Thanks for your help!

lxc config show <container-name> --expanded
architecture: armv7l
config:
  boot.autostart.priority: "1"
  image.architecture: armhf
  image.description: Alpine 3.8 armhf (20181004_13:28)
  image.os: Alpine
  image.release: "3.8"
  image.serial: "20181004_13:28"
  limits.memory: 256MB
  limits.memory.swap: "false"
  volatile.base_image: b1f25d332abc823609988e9b4524e9c016fc8c088249561d3a2fd8e2d2568985
  volatile.eth0.host_name: veth7e26223d
  volatile.eth0.hwaddr: 00:16:3e:28:17:cd
  volatile.idmap.base: "0"
  volatile.idmap.current: '[{"Isuid":true,"Isgid":true,"Hostid":1000000,"Nsid":0,"Maprange":1000000000}]'
  volatile.idmap.next: '[{"Isuid":true,"Isgid":true,"Hostid":1000000,"Nsid":0,"Maprange":1000000000}]'
  volatile.last_state.idmap: '[{"Isuid":true,"Isgid":true,"Hostid":1000000,"Nsid":0,"Maprange":1000000000}]'
devices:
  eth0:
    name: eth0
    nictype: bridged
    parent: moria2
    type: nic
  <dev-name>:
    path: /mnt
    pool: local
    source: <dev-name>
    type: disk
  root:
    path: /
    pool: local
    size: 10GB
    type: disk
ephemeral: false
profiles:
- default
stateful: false
description: ""
container,<container-name>,,1,kili
custom,<dev-name>,,1,kili

I restarted lxc multiple time, killing remaining processes (lxcfs) when needed, but this completely crashed my cluster: all containers in STOPPED state, unable to start with the aforementioned issue.

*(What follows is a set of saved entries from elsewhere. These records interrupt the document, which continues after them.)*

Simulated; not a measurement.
{"film": "TiSi2", "face": "C54-TiSi₂(111)", "precursor": "Ti(N(CH3)2)3Cp", "co_reactants": ["SiH3CH3"], "abbreviations": {"CpH": "cyclopentadiene, C5H6", "Cp": "cyclopentadienyl, C5H5"}, "about": "A calculated cycle of thermal atomic layer deposition (ALD), in growth on one face of the film itself, so it says nothing of nucleation on another material. Its values are calculated, and use a measurement only where they say so. The precursor and the process may never have been tried, and volatility wasn't calculated. * marks an adsorbed species, (g) a gas and (s) a solid. Formulas show which atoms are joined, and no multiple bonds.", "caveat": "In rev-vdW-DF2's tests of this slab with Cl, CO and an adatom, a finer k-mesh than the energies' moved an energy of adsorption by up to 0.01 eV (1.1%), a wider cell (where the site was the same) by 0.006 eV (0.5%), and more held layers by 0.04 eV (3.5%), where the percentages are of those energies' mean size. The film is taken to be this form of the crystal, though it may grow in another, or be amorphous.", "series": ["Thermal ALD on C54-TiSi₂(111) with SiH3CH3, in which the metal's precursor changes", "Thermal ALD on C54-TiSi₂(111) from Ti(N(CH3)2)3Cp, in which the co-reactant changes", "Thermal ALD from Ti(N(CH3)2)3Cp and SiH3CH3, in which the film or its face changes"], "conditions": "Ti(N(CH3)2)3Cp at 10 Pa for 2 s, then SiH3CH3 at 100 Pa for 10 s, each followed by 5 s in vacuum.", "method": {"slab": "The slab was cut from the crystal at rev-vdW-DF2's lattice (a = 4.805, b = 8.267, c = 8.541 Å), and is 6.9 Å thick, with its lowest 42% of atoms held and Si outermost. In rev-vdW-DF2 it had the lowest surface energy of 26 endings of 9 low-index faces that aren't polar, each in its smallest cell, at chemical potentials midway between those of the film's equilibria with its two neighbouring solids.", "dft": "Plane-wave PAW DFT in our DFT code. Each adsorbed fragment and each step was calculated alone on a slab about 11 to 14 Å wide. Learned potentials proposed poses and paths, and rev-vdW-DF2 gave the structures and the adsorbates' harmonic vibrations. r²SCAN+rVV10, optB88-vdW and RPBE are single points on those. optB88-vdW is close kin to rev-vdW-DF2, so their agreement shows little. RPBE has no dispersion, and can leave a molecule unbound on those structures, which acts as a false barrier to its landing, so its kinetics means little for bulky precursors.", "network": "The steps were listed by rule: the loss of each ligand, the scissions of small fragments, chosen transfers of H and of ligands, and the ways to volatile products. A step outside that list may be faster. A metal complex or silane that any of our cycles doses is taken only in the pose in which it lands, even where a step makes it on the face. Some have a form that is lower by 0.2 to about 2 eV, so such a step can be far too slow. A larger ligand breaks down only by the one or two routes that a rough search with the learned potential PET-MAD found easiest, and takes H in one order. That choice matters: for one Ru precursor, adding other cycles' carbon fragments cut the growth 7 to 600 times, and the precursor's own deposition thousands of times.", "rates": "Harmonic transition-state theory, on the adsorbates' own modes less a saddle's lowest, with those under 50 cm⁻¹ raised to that, and ideal gases with their full entropy. There's no tunnelling, and equivalent paths count once. Diffusion and a molecule's landing in its adsorbed state are assumed to have no barrier. An atom joins or leaves a solid, with no barrier, as a bare adatom. On a flat face a lone one usually lies well above the solid, so the last ligand may leave more easily at a real step or island. A metal atom can also do so with one of the face's O, as at a kink, and in a further run with one halogen. Either can give etching, which may or may not be real. Where DFT's layers of a compound film's own elements, or of Al or Zn, gather into islands, atoms also pass straight between those and the solids, which can speed etching as well as growth, though a step's values are a lone adatom's. Other atoms first have to leave theirs.", "simulation": "Our own mean-field rate equations, with 15 sites a nm² and nothing fitted to measurements, ran from the clean face until the cycles repeated, or for 20 to 100 cycles. A longer run, or shorter time steps, can change an outcome, even one that isn't marked as still changing. By-products never return, one with a metal, Si or B but no C or H leaves no faster than its vapour pressure in that functional allows (where it isn't also a reactant, and the calculated solids and 100 Pa of O2 can make it up; RPBE's is often many powers of ten above the others', and can give false etching), and the face keeps its structure. In a cycle, residues stay on top and block the face, and a solid that their chemical potentials favour is only noted. The precursor was also run by itself, on the steps that all its cycles on this face share, and once more with its metal's carbides, nitrides, oxides and phosphides free to grow and one atomic layer of the film within reach. Any carbon of its own can also become graphite, with no barrier, in a third such run, and in no other. No other solid has a surface of its own, so the model can miss the growth of an oxide that ends a real window. The metal and each calculated compound of the film's two elements can grow, with no barrier to nucleation or to mixing, though a bare metal atom reaches a compound only through its pure solid, and one atomic layer of the earlier film can react in each cycle, or in the whole of a reactant's run by itself. Many windows rest on that depth: with four layers, the growth or the precursor used moved by over 10%, at the usual dose or a 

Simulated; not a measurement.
{"material": "amorphous Ba₀.₈Ga₀.₂O₀.₈N₀.₂ on 3C-SiC", "family": "amorphous insulators on silicon, germanium and other cubic channels", "design": {"channel": "3C-SiC", "host": "Ba", "guest": "Ga", "share": 0.2, "nitrogen": 0.2}, "what": "one periodic stack of amorphous Ba₀.₈Ga₀.₂O₀.₈N₀.₂ and 3C-SiC(001), with two interfaces", "formula": "Ba32Ga8C60N12O46Si70", "method": "A stack is periodic, with two abrupt interfaces on 3C-SiC(001), and has no native oxide, interlayer, hydrogen or fixed charge. Both of the channel's faces end in Si. The insulator has just enough extra anions to take the electrons of the faces' cut bonds. The insulator was melted and quenched between the faces by the learned potential PET-MAD, with every mass set to 25 u, under restraints that keep the channel whole, its back bonds free of anions, the anions apart and the film unpolarised. Then r²SCAN relaxed it for up to about eight steps at one k-point, with the channel's inner planes held, and lined up the two sides by the potentials at their atoms. The insulator's edges are medians over 5 cells of the glass alone, which PET-MAD quenched and r²SCAN relaxed. They are from PBE0 with 1/ε∞ of exact exchange, in one snapshot of PET-MAD's zero-point and 300 K vibrations. The channel's edges are HSE06's at r²SCAN's lattice, with the valence edge raised as spin–orbit coupling raises r²SCAN's. The code is our DFT code, but for the channel's lattice and spin–orbit shift and the glass's ε∞, which are VASP's.", "check_against_measurements": {"summary": "This method failed its check, against internal photoemission from one group on 12 channels and photoemission from seven groups on silicon. Between channels, a change in the insulator's conduction edge over the channel's valence edge was 0.68 eV off (root mean square), where 0.5 was allowed and predicting no change gives 0.70. A change of insulator was 0.69 eV off for electrons, against 0.64, and 0.87 for holes, against 0.92. Without silica, both were about twice as far off as predicting no change. Against internal photoemission, the conduction edges of insulators other than silica lay 0.5 eV too low on silicon, on average, and 0.5 eV too high on germanium. Barriers for holes were 0.7 eV too high on average, and Al₂O₃'s and HfO₂'s on silicon 0.9 to 2.3 eV too high. Nine of the alloy channels weren't compared, 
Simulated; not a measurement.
{"material": "amorphous Ga₀.₈Hf₀.₂O₁.₆ on GaN", "family": "amorphous insulators on GaN and silicon carbide", "design": {"channel": "GaN", "host": "Ga", "guest": "Hf", "share": 0.2, "nitrogen": 0}, "what": "one periodic stack of amorphous Ga₀.₈Hf₀.₂O₁.₆ and GaN(0001), with two interfaces", "formula": "Ga156Hf9H18N120O81", "method": "Quenched from the melt with the learned potential PET-MAD, and partly relaxed in r²SCAN with the channel's inner planes held. The barriers use this stack's line-up, HSE06 edges for the channel, and dielectric-dependent PBE0 edges for the vibrating glass. The channel is two mirrored halves, whose backs are capped with hydrogen and face each other across a gap.", "check_against_measurements": {"summary": "Barriers for holes were compared with 18 photoemission values from three groups, mostly of simple oxides on GaN. A change of insulator within one group's values was 0.63 eV off, against 1.03 eV for predicting no change, but among the metal oxides alone it was hardly better than predicting no change. Barriers for electrons failed the same check (1.6 eV off, no better than no change), and oxynitrides, the interface's own dipole and the other properties are unchecked.", "properties": {"barrier for holes": {"bar": "missed, with an error in a change of 0.63 eV, where 0.5 was allowed and predicting no change gives 1.03", "least_change_taken_as_resolved": "0.65 eV"}}, "failed": {"barrier for electrons": "an error in a change of 1.63 eV, against a bar of 0.50 and 1.60 for predicting no change"}}, "known_limit": "Against 12 measured cases on GaN and 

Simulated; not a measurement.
{"formula": "AcMg2Au", "space_group": "Cmcm", "property": "plasma frequency and Fermi velocity", "method": {"name": "r²SCAN", "program": "The DFT code and BoltzTraP2 26.3.1", "known_error": "In our tests on 28 metals, its plasma frequencies missed the measured ones by 13% in the median and were mostly too high, most of all in the magnets Fe and FeSn, at 1.7 and 2.6 times the measured."}, "notes": ["BoltzTraP2 interpolated the bands from 460 irreducible k-points. The sums over the Fermi surface are at 300 K, without spin–orbit coupling. The plasma frequency is Drude's, unscreened. All electrons are taken to have one mean free path λ, which isn't calculated. Correlations that make electrons heavier are left out."], "values": {"plasma_frequency_eV": 3.77, "rms_fermi_velocity_1e5_m_per_s": 4.91, "resistivity_times_mean_free_path_1e-16_ohm_m2": 18.5, "lowest_plasma_frequency_eV": 3.29, "highest_plasma_frequency_eV": 4.45, "resistivity_times_mean_free_path_along_best_axis_1e-16_ohm_m2": 14.1, "resistivity_times_mean_free_path_along_worst_axis_1e-16_ohm_m2": 24.8}, "structure": {"cell": {"a": 4.6, "b": 11.074, "c": 8.258}, "sites": [["Ac", "4c", 0, 0.0557, 0.25], ["Mg", "8f", 0, 0.342, 0.0569], ["Au", "4c", 0, 0.7699, 0.25]], "relaxed_in": "r²SCAN", "starting_structure": "a calculated one from the Open Quantum Materials Database"}, "ground_state": {"method": "r²SCAN", "program": "dft", "energy_above_hull_meV_per_atom": 0, "magnetic_order": "none"}, "notes_on_the_results": {"notes": ["The plasma frequency is 4.45 eV along a, 3.48 along b and 3.29 along c, with a root mean square of 3.77. On their own k-mesh, these sums have 0.59 states per eV and atom at the Fermi level.", "The resistivity times λ is 14.1 × 10⁻¹⁶ Ω m² along a, 19.8 along b and 24.8 along c, with a harmonic mean of 18.5."]}, "run_times": {"this_property": ["r²SCAN single point with band energies (8 atoms, 240 k-points, bands at 75 k-points): 18 s on 4 vCPUs (AMD EPYC).", "r²SCAN single point with band energies, 4 runs (8 atoms, 240 k-points): from 8 s (bands at 193 k-points) to 28 s (bands at 460 k-points) on 16 vCPUs (AMD EPYC), summing to 60 s.", "BoltzTraP2, band interpolation and Boltzmann transport, 3 runs (8 atoms, 5 bands): from 4 s (75 irreducible k-points) to 6 s (193 irreducible k-points) on 4 vCPUs, summing to 15 s.", "Together these used 18 vCPU-minutes."]}}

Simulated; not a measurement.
{"reaction": "BiH2(NMe2) → BiH2 + NMe2", "what": "Loss of NMe2 from (dimethylamido)dihydridobismuth as a radical, in the gas", "ligands": {"NMe2": "dimethylamido"}, "about": "Each species is calculated as one uncharged molecule in vacuum, in its lowest form found, whatever its form in a real solid, liquid or vapour. Molecules are chosen to fill series, and some have never been made.", "series": ["Loss of NMe2 from MH2(NMe2) as a radical, in the gas", "Loss of X from BiH2X as a radical, in the gas", "Loss of NMe2 from Bi(NMe2)Z2 as a radical, in the gas"], "method": {"program": "The DFT code, in Gaussian basis sets, with all electrons and scalar relativity (X2C).", "structures": "Shapes, conformers and spins were searched with the learned potential OrbMol-v2. The lowest few of each spin were then relaxed in PBE0-D3(BJ), which also gave the harmonic vibrations. That used x2c-TZVPPall on C and H, and the energies' basis on other atoms.", "energies": "Single points on those structures, each with a search for lower electronic states, in x2c-TZVPPall (quadruple zeta from K on) with added diffuse functions, and with no counterpoise correction. Open shells are unrestricted, and so is a singlet where that lowers it. Each species has the spin that is lowest in ωB97M-V, which is the main method. ωB97M(2) is a double hybrid.", "CCSD(T)": "On restricted Hartree–Fock orbitals, in x2c-TZVPPall, plus MP2's change on going to x2c-QZVPPall with added diffuse functions. Hf to Hg instead have cc-pwCVTZ-PP and cc-pwCVQZ-PP, with core potentials. The valence is correlated, with any shells just under it, and the rest is frozen. It isn't extrapolated to a complete basis.", "thermal_terms": "An ideal gas at 1 bar, of rigid rotors with PBE0-D3(BJ)'s unscaled harmonic vibrations. The entropy of modes under about 100 cm⁻¹ is damped by Grimme's formula. Only one conformer counts, so entropies and free energies of floppy molecules are rough. All the methods share these terms, and the spin–orbit shift.", "charges_and_bond_orders": "Intrinsic charges and spin populations come from the DFT code's own form of intrinsic atomic orbitals, and bond orders are Wiberg–Mayer indices in similar orbitals.", "spin_orbit_coupling": "Its shift is that of self-consistent two-component PBE0, in a triple-zeta basis with spin–orbit core potentials on heavy atoms. A light degenerate radical has its first-order lowering instead, and a free F, Cl or Br atom has its hydride's shift plus that lowering (an atom's from the DFT code's built-in PBE atom)."}, "check_against_measurements": "This reaction counts as unchecked, as the check had too few cases like it. On 36 measured main-group bond enthalpies (nearly all to H, halogens or alkyls, and none of them to Ga or In), ωB97M-V is off by a mean of 10 kJ/mol (3.1%), and passes the marks that were set beforehand.", "check_of_the_search": "Of 139 random reactions that were searched again, with 2.5 times the effort and other random starts, 0 of 263 species and 2 of 32 saddles came out over 4 kJ/mol lower. The largest fall in a barrier was 41 kJ/mol (13%). The reaction enthalpies moved by a mean of 0.1 kJ/mol (0.04%). That leaves out 1 whose repeat hadn't ended.", "products_less_reactants": {"enthalpy_at_298_K_kJ_per_mol": {"ωB97M-V": 160.0, "PBE0-D3(BJ)": 155.9, "r²SCAN-D4": 144.5, "ωB97M(2)": 172.0, "CCSD(T)": 170.5}, "agreement": "The 5 values agree on its sign. They span 27 kJ/mol, or 17% of ωB97M-V's.", "its_parts_kJ_per_mol": {"ωB97M-V electronic energy": 181.3, "spin–orbit shift": -9.0, "PBE0-D3(BJ) zero-point energy": -17.2, "heating to 298 K": 4.9}, "PBE0-D3(BJ)_entropy_at_298_K_J_per_mol_K": 168, "ωB97M-V_Gibbs_energy_at_1_bar_kJ_per_mol": {"298 K": 110, "500 K": 77, "700 K": 44}, "D3(BJ)_dispersion's_part_of_PBE0's_value_kJ_per_mol": 11.4}, "the_broken_bond_in_PBE0-D3(BJ)": {"ligand": "NMe2", "distances_Å": {"Bi–N": 2.143}, "bond_order": 0.86, "relaxed_force_constant_N_per_m": 212, "ligand's_intrinsic_charge_e": -0.33, "ligand's_Bader_charge_e": -0.46, "electronic_energy_to_part_the_unrelaxed_fragments_kJ_per_mol": 179, "their_relaxation_afterwards_kJ_per_mol": {"the rest": 0, "the ligand": -2}}, "ceilings_on_the_rate": {"method": "A rough ceiling, as no path was searched: the equilibrium constant, times the rate at which the two products would rejoin if every collision of hard spheres 5 Å across did so, and at most kT/h. A barrier to rejoining, a change of spin or the need to line up makes the real rate lower, perhaps by powers of ten. It's the forward rate alone, in the high-pressure limit, so a small molecule at a reactor's pressure can be far slower, and a surface far faster. The rates aren't checked against measurements, and an error of 10 kJ/mol changes one 8-fold at 300 °C. The methods share their entropies, whose error can be tenfold too, and isn't in the spread.", "200 °C": {"log10_of_the_rate_per_s": {"ωB97M-V": 0.9, "PBE0-D3(BJ)": 1.3, "r²SCAN-D4": 2.6, "ωB97M(2)": -0.5, "CCSD(T)": -0.3}, "spread_across_methods_in_powers_of_ten": 3.0, "in_ωB97M-V": {"set_by": "the products' parting", "ΔH_kJ_per_mol": 159, "log10_of_the_prefactor_of_exp(−ΔH/RT)_per_s": 18.4}}, "300 °C": {"log10_of_the_rate_per_s": {"ωB97M-V": 3.9, "PBE0-D3(BJ)": 4.2, "r²SCAN-D4": 5.3, "ωB97M(2)": 2.8, "CCSD(T)": 2.9}, "spread_across_methods_in_powers_of_ten": 2.5, "in_ωB97M-V": {"set_by": "the products' parting", "ΔH_kJ_per_mol": 158, "log10_of_the_prefactor_of_exp(−ΔH/RT)_per_s": 18.3}}, "400 °C": {"log10_of_the_rate_per_s": {"ωB97M-V": 5.9, "PBE0-D3(BJ)": 6.3, "r²SCAN-D4": 7.1, "ωB97M(2)": 5.0, "CCSD(T)": 5.1}, "spread_across_methods_in_powers_of_ten": 2.1, "in_ωB97M-V": {"set_by": "the products' parting", "ΔH_kJ_per_mol": 157, "log10_of_the_prefactor_of_exp(−ΔH/RT)_per_s": 18.1}}}, "species": [{"species": "BiH2(NMe2)", "name": "(dimethylamido)dihydridobismuth", "formula": "C2H8BiN", "spin": "singlet", "starts_relaxed": {"by the learned potential": 24, "by DFT, until clearly higher": 2}, "in_PBE0-D3(BJ)": {"bonds_to_the_centre": [{"ligand": "H", "count": 1, "distances_Å": {"Bi–H": 1.809}, "bond_order": 0.93, "relaxed_force_constant_N_per_m": 178, "ligand's_intrinsic_charge_e": -0.14}, {"ligand": "H", "count": 1, "distances_Å": {"Bi–H": 1.789}, "bond_order": 0.97, "relaxed_force_constant_N_per_m": 196, "ligand's_intrinsic_charge_e": -0.11}, {"ligand": "NMe2", "count": 1, "distances_Å": {"Bi–N": 2.143}, "bond_order": 0.86, "relaxed_force_constant_N_per_m": 212, "ligand's_intrinsic_charge_e": -0.33}], "angles_degrees": {"H–Bi–H": [90], "H–Bi–N": [92, 96]}, "centre's_charge_e": {"intrinsic": 0.58, "Bader": 1.06}, "dipole_moment_D": 0.9, "highest_filled_level_eV": -6.15, "orbital_gap_eV": 5.36, "zero_point_energy_kJ_per_mol": 246.4, "entropy_at_298_K_J_per_mol_K": 354, "strongest_harmonic_infrared_bands_[cm⁻¹,km/mol]": [[972, 61], [1745, 260], [1822, 232], [2942, 182], [3023, 108]], "atoms_Å": "Bi 0.000 0.000 0.000; H -1.733 0.188 0.484; H -0.360 -1.646 -0.601; C -1.395 0.400 -2.690; N -0.235 0.847 -1.955; C -0.145 2.290 -1.944; H -2.349 0.747 -2.259; H -1.343 0.778 -3.719; H -1.422 -0.689 -2.735; H -0.038 2.659 -2.971; H -1.030 2.789 -1.512; H 0.735 2.620 -1.387"}}, {"species": "BiH2", "name": "bismuth dihydride", "formula": "H2Bi", "spin": "doublet", "⟨S²⟩_in_ωB97M-V": 0.753, "starts_relaxed": {"by the learned potential": 8, "by DFT, until clearly higher": 3}, "in_PBE0-D3(BJ)": {"bonds_to_the_centre": [{"ligand": "H", "count": 2, "distances_Å": {"Bi–H": 1.788}, "bond_order": 0.99, "relaxed_force_constant_N_per_m": 197, "ligand's_intrinsic_charge_e": -0.09}], "angles_degrees": {"H–Bi–H": [90]}, "centre's_charge_e": {"intrinsic": 0.19, "Bader": 0.57}, "centre's_intrinsic_spin_population": 1.06, "dipole_moment_D": 0.89, "highest_filled_level_eV": -6.08, "orbital_gap_eV": 3.09, "zero_point_energy_kJ_per_mol": 26.5, "entropy_at_298_K_J_per_mol_K": 243, "strongest_harmonic_infrared_bands_[cm⁻¹,km/mol]": [[773, 23], [1827, 461]], "atoms_Å": "Bi 0.000 0.000 0.000; H -1.733 -0.134 -0.418; H 0.311 -1.560 -0.816"}}, {"species": "NMe2", "name": "dimethylaminyl radical", "formula": "C2H6N", "smiles": "C[N]C", "spin": "doublet", "⟨S²⟩_in_ωB97M-V": 0.754}], "run_times": ["search over shapes, conformers and spins, with the learned potential OrbMol-v2, 3 runs (3 to 12 atoms): 11 to 38 s each on 4 vCPUs (AMD EPYC).", "PBE0-D3(BJ) relaxations and vibrations, in the DFT code, 3 runs (3 to 12 atoms): 16 to 196 s each on 4 vCPUs (AMD EPYC).", "single points in four functionals, with PBE0's charges and bond orders, in the DFT code, 3 runs (3 to 12 atoms): 31 to 131 s each on 4 vCPUs (AMD EPYC).", "PBE0 single points without and with spin–orbit coupling, in the DFT code, 3 runs (3 to 12 atoms): 5 to 23 s each on 4 vCPUs (AMD EPYC).", "CCSD(T) in a triple-zeta basis, and MP2 in a quadruple-zeta one, in the DFT code (12 atoms): 44 s on 16 vCPUs (AMD EPYC).", "CCSD(T) in a triple-zeta basis, and MP2 in a quadruple-zeta one, in the DFT code (3 atoms): 8 s on 4 vCPUs (AMD EPYC).", "CCSD(T) in a triple-zeta basis, and MP2 in a quadruple-zeta one, in the DFT code (9 atoms): 28 s on 8 vCPUs (AMD EPYC).", "PBE0-D3(BJ) single points of the two unrelaxed fragments, in the DFT code (3 atoms): 6 s on 4 vCPUs (AMD EPYC)."]}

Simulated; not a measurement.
{"formula": "SbSI", "space_group": "Pnma", "property": "the electronic and static permittivities, Born charges and optical vibrations at Γ", "method": {"name": "the dielectric response, starting from the crystal as relaxed in r²SCAN+D3", "program": "our DFT code", "run_in": "r²SCAN+D3", "as_run": ["Our DFT code calculated the response to a field and the vibrations at Γ by perturbation theory in r²SCAN+D3, for the relaxed crystal."], "by_quantity": ["birefringence: r²SCAN+D3, of the electrons alone, at long wavelengths; in size", "refractive index: r²SCAN+D3, of the electrons alone, at long wavelengths"], "in_general": "Perturbation theory gives the electronic permittivity and, except in most magnets, the Born charges. Where it can't take the ground state's functional, another stands in. Harmonic vibrations give the ions' part. Against measurements, r²SCAN's electronic permittivity was typically 5% off (HSE06's 2%), at worst 31% high or 66% low, and the top frequency 3%. Across 120 crystals, r²SCAN's static permittivity was typically 4% off below 20, and 21% above. Our DFT code gives the electrons' response and force constants. A repeat uses VASP. Our own scripts take slopes where runs give only forces or Berry phases, impose symmetry and sum rules, find the modes, and apply Gonze and Lee's formulas."}, "notes": ["Our DFT code calculated the response to a field and the vibrations at Γ by perturbation theory in r²SCAN+D3, for the relaxed crystal."], "structure": {"cell": {"a": 8.66, "b": 4.085, "c": 10.248}, "sites": [["Sb", "4c", 0.1159, 0.25, 0.1242], ["S", "4c", 0.3462, 0.25, 0.4557], ["I", "4c", 0.0097, 0.25, 0.6736]], "relaxed_in": "r²SCAN+D3", "starting_structure": "a measured one from the Crystallography Open Database"}, "values": {"electronic_permittivity": 8.94, "static_permittivity": 134.1, "refractive_index": 2.99, "birefringence": 0.959, "lowest_optical_vibration_at_Γ_in_cm⁻¹": 24, "highest_vibration_at_Γ_without_the_longitudinal_shift_in_cm⁻¹": 327, "highest_vibration_at_Γ_with_the_longitudinal_shift_in_cm⁻¹": 333}, "notes_on_the_results": {"notes": ["Electronic permittivity ε∞, with the ions held: 6.27 along a, 11.99 along b and 8.56 along c, with a mean of 8.94. Well below the gap and above the vibrations, the mean gives a refractive index of 2.990, and the birefringence is 0.959.", "Born charges in e, as means over directions: Sb +4.25 (principal values +1.92, +3.87 and +6.96), S −2.20 (principal values −3.88, −2.04 and −0.69), I −2.05 (principal values −3.07, −2.46 and −0.61).", "Static permittivity, with the ions free and the cell held: 8.32 along a, 377 along b and 17.1 along c, with a mean of 134. Of the 125 that the ions add to the mean, 119 comes from the vibration at 29 cm⁻¹ (kinetic energy 55% Sb and 44% I). The lowest vibration that adds 0.1 or more is at 28 cm⁻¹ (50% I, 39% Sb and 10% S), and adds 0.21. The polar vibrations' mean frequency, weighted by what each adds and taken over inverse squares, is 29 cm⁻¹.", "Optical vibrations at Γ, without the longitudinal shift, run from 24 to 327 cm⁻¹, and number 33. The lowest one's kinetic energy is 90% Sb, and the highest one's 90% S. With the field that a long polar wave brings, the highest frequency in any direction is 333 cm⁻¹, and that vibration's kinetic energy is 79% S and 21% Sb."]}, "run_times": {"this_calculation": ["Our DFT code, r²SCAN+D3 DFPT Γ-point phonons, permittivity and Born charges with their ground state (12 atoms, 40 k-points, 672-point k-mesh for the field's response in a reduced basis): 8.5 min on 16 vCPUs (AMD EPYC)."]}}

So, I went the hard way by rebooting all nodes: this solved the issue

So at the end I think snap did not manage to remount the storage pool after upgrade and multiple restarts. Not sure if this is a bug, please close the issue if appropriate. :+1:

stgraber commented 5 years ago

Ah, ok, so hopefully this was the mount propagation issue we fixed in the snap packaging a bit over a week ago and now that you've restarted those systems, the mount table makes sense again and things will behave going forward.